School district makes counselors available for students

Crisis response teams helped students at New York and Central Junior High schools deal with the news Monday that two classmates were among five people killed in an East Lawrence house fire.

Near the end of school, emergency response workers announced that those who died in Sunday’s blaze included Nolan Vender, 13, a Central Junior High eighth-grader, and DaVonte Brockman, 11, a sixth-grader at New York.

Central Principal Frank Harwood said he told students of the fire at the beginning of the day and later that Vender was among those killed.

“A letter is going home to parents with kind of an explanation that we’ve been available to students, but a lot of times they don’t start grieving right away and that if there are problems to call us and we can help out,” Harwood said.

The letter asked parents to watch their children’s behavior.

“The thing about a death of someone so young is that even students who didn’t know him well can be affected by knowing someone that young has died,” Harwood said.

Letters also were being sent home to parents whose children attended New York.

Nancy DeGarmo, principal at New York, referred questions to the school district’s main office.

“We have a family of grieving adults and students here, who we’re trying to manage and hold together for a day,” DeGarmo said of the staff and students in her building.

Supt. Randy Weseman released a statement Monday afternoon: “On behalf of the Lawrence public schools, I want to extend my deepest sympathies to the Glover family. Our school communities are grieving this tragic loss and working together to support students, staff, and one another during this most difficult time.”

Four other elementary schools – Schwegler, Woodlawn, Pinckney and East Heights, which all had ties to the children through friends or family – were also provided information and counseling, said Donna Patton-Bryant, assistant director of special education and the person in charge of the district’s crisis response team.

“When something like this happens, everybody is kind of tongue-tied and doesn’t know how to respond,” Patton-Bryant said.

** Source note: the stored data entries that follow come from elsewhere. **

Computed values

When Ti5Ru3 (P4/mmm, no. 123) is calculated with DFT-HSE06, the computed energy band gap is 0.00 eV.
We ran DFT (LDA) on gamma-GeTe (under 4 GPa pressure) (remark: doubtful: so small a gap may close between the k-points) and found that its strong-absorption onset (α = 10 μm⁻¹) is 0.396 eV, its reflectance at 589 nm is 81.28 %, its real part of the complex refractive index at 589 nm is 2.737, its optical constant k at λ = 589 nm is 6.673, its real part of the complex refractive index at 193 nm is 1.705 and its optical constant k at λ = 193 nm is 2.280. When GeTe (R3m) at ambient pressure is measured, the refractive index is 6.
When HfAuZn4 (P6/mmm) (-0.8% uniaxial strain along [0001]) is calculated with DFT-r2SCAN, the cell length a is 4.316 angstrom, the unit-cell parameter c is 5.832 angstrom, the density is 11.24 g cm⁻³, the mean nearest-neighbour (NN) spacing is 2.624 angstrom, the minimum distance from Zn to its nearest neighbors is 2.492 angstrom and the maximum first-shell bond length around zinc is 2.492 angstrom.
When FeSi2 (Cmce) is calculated with DFT-HSE06 (remark: doubtful), the electron effective mass is 2.77 m₀.
When CaTiIrAl (P4/nmm) (-1.5% biaxial strain in the (110) plane) is calculated with DFT-r2SCAN, the strain energy is 5.218 meV/atom and the average in-plane stress (tensile positive) is -3.085 GPa.
When MnF3 (Pm-3m, no. 221) (opposite spins on successive (111) layers) is calculated with vdW-DF-cx (remark: doubtful: it includes the strain energy of another functional's geometry), the total energy relative to the ferromagnetically initialized calculation is 364.6 meV per Mn atom.
When In2Al2Ga2Te5Se (Cm, no. 8) (under uniaxial strain of +1.5% in the [010] direction) is calculated with r²SCAN+D3(BJ), the strain energy is 1.308 meV/atom and the uniaxial stress σ (positive in tension) is 0.892 GPa.
We ran PBE0 on CO2 (Cmce, no. 64) (under 2 GPa pressure) and found that its computed lowest direct bandgap is 10.19 eV.
We ran DFT-PBEsol on L21 VCo2Si and found that its elastic constant C12 is 219.3 GPa, its elastic constant C44 is 141.3 GPa, its maximum atom-resolved spin moment is 0.997 μB and its Poisson's ratio from the Hill-averaged bulk and shear moduli is 0.356.
When TiNb2Ru4Al (R-3m, no. 166) (R-3m ordered phase, 100% dissimilar pairs) is calculated with DFT-PBEsol, the DOS near E_F (about ±0.4 eV) is 0.561 states/eV per atom.
When In2Al2NAs3 (Pmm2, no. 25) is calculated with DFT-HSE06 (remark: doubtful: it includes the strain energy of another functional's geometry), the E_form is -0.42 eV atom⁻¹.
We ran DFT-HSE06 on InGa2 (I4/mmm, no. 139) (remark: doubtful: it relaxed to a cell whose proportions differ from the given one's by over 8%) and found that its DOS near E_F (about ±0.2 eV) is 0.384 states/eV per atom, its avg. Fermi velocity v_F is 14.13 10⁵ m/s, its elastic constant C11 is 35.88 GPa, its elastic constant C12 is 57.27 GPa, its elastic constant C13 is 49.13 GPa and its elastic constant C33 is 52.60 GPa.
When V2WN3 (P3, no. 143) (under biaxial strain of -1% in the (0001) plane) is calculated with CHGNet 0.3.0 (machine-learned potential), the volume per atom is 9.9 Å³/atom.
We ran MACE-MPA-0 (machine-learned potential) on Ag8Ni (I4/mmm, no. 139) and found that its volume per atom is 17.2 Å³/atom.
When GdRuGe2 (P2_1/m, no. 11) is calculated with DFT-PBEsol, the magnetic moment is 1.75 μ_B/atom.
We ran DFT-PBEsol on γ-Ti3O5 (C2/c) (-1.2% uniaxial strain along [100]) and found that its volume per atom is 10.4 Å³/atom. As measured, unstrained Ti3O5 (C2/c) has a volume of 10.68 Å³/atom (300 K, diffraction).
When Pb2BiNbO6 (C2/m, no. 12) is calculated with DFT (LDA), the volume per atom is 14.3 Å³/atom.
We ran r²SCAN+D3(BJ)-ATM on C2H6Cd (P2_1/c, no. 14) (under 2 GPa pressure) and found that its hole effective mass (harmonic mean over directions) is 1.755 m₀.
When rhombohedral LiNbO3 (R3c, no. 161) is calculated with HSE06@PBE, the computed energy band gap is 5.45 eV. When LiNbO3 (R3c) is measured, the band gap is 4.2 eV (trigonal, single crystal).
We ran DFT-r2SCAN on GePb2 (P-3m1, no. 164) and found that its E_form is 0.24 eV atom⁻¹.
We ran GW (G0W0@PBEsol) on Hf2GeSiO8 (P-4m2, no. 115) (under biaxial strain of +1.5% in the (001) plane) and found that its computed lowest direct bandgap is 5.307 eV.
When VPd2Ge (I4/mmm, no. 139) is calculated with PBEsol+DMFT (remark: not the ground state), the max. long-lived d moment (PM state) is 1.632 μB, the largest instantaneous d-electron local moment is 2.366 μB and the mass enhancement m*/m is 3.165.
When In2TiFCl4 (P4/mmm, no. 123) is calculated with DFT-r2SCAN, the maximum atom-resolved spin moment is 0.866 μB.
We ran DFT-PBEsol on B20 CoGe (+1.5% biaxial strain in (111), no Poisson relaxation) and found that its strain energy is 6.614 meV/atom and its average in-plane stress (tensile positive) is 5.953 GPa.
When BaBiPS4 (C2/m) is calculated with DFT-PBEsol, the volume per atom is 25.0 Å³/atom.
When BaSiP2O8 (C2/m, no. 12) is calculated with DFT-r2SCAN, the electron effective mass is 0.53 m₀.
We ran DFT-r2SCAN on TiNbSb (I4mm) and found that its elastic constant C13 is 87.68 GPa, its elastic constant C33 is 312.8 GPa, its elastic constant C44 is 79.58 GPa, its Poisson's ratio from the Hill-averaged bulk and shear moduli is 0.263, its isotropic aggregate V_P is 5.718 km/s and its transverse acoustic velocity v_T in polycrystalline form is 3.245 km/s.
When Sr4PbS5 (I4/mmm, no. 139) is calculated with DFT-r2SCAN, the volume per atom is 27.5 Å³/atom.
We ran SG4 on MgCdHg2Se4 (I-42m) (remark: doubtful: the gap is so narrow that the bands may be inverted) and found that its electron effective mass is 0.03 m₀.
When Fe3Co3PdNi5 (Pmm2) is calculated with SOGGA (remark: doubtful: it includes the strain energy of another functional's geometry), the E_form is -0.03 eV atom⁻¹.
We ran DFT (LDA) on BaVI4 (P2/m) and found that its computed energy band gap is 0.65 eV.
We ran DFT-r2SCAN on RuIr8 (I4/mmm, no. 139) and found that its volume per atom is 14.2 Å³/atom.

The response team includes mental health professionals from Bert Nash Community Mental Health Center, social workers and school psychologists, counselors, teachers, nurses and administrators, Patton-Bryant said.

The team, which began its work Sunday afternoon, provided principals and teachers at the schools some guidelines for giving out information and coached them on what to expect in terms of student responses, she said.

“Some act out, some are quiet, some write,” Patton-Bryant said of grieving schoolmates.

She said “safe rooms” were set up where students could go for quiet or to draw or make banners as outlets for their grief.

Deputy Supt. Bruce Passman said junior high students often had a wide range of reactions to a major tragedy and that the crisis team helped them handle it.

“In our culture, we’ve dealt with death in a very quiet way,” Passman said. “We expect people to deal with the issue of death and get on with their lives, and we don’t talk about it much as a culture.”

The crisis team was brought in nine times last year to be available to students and school staff, he said.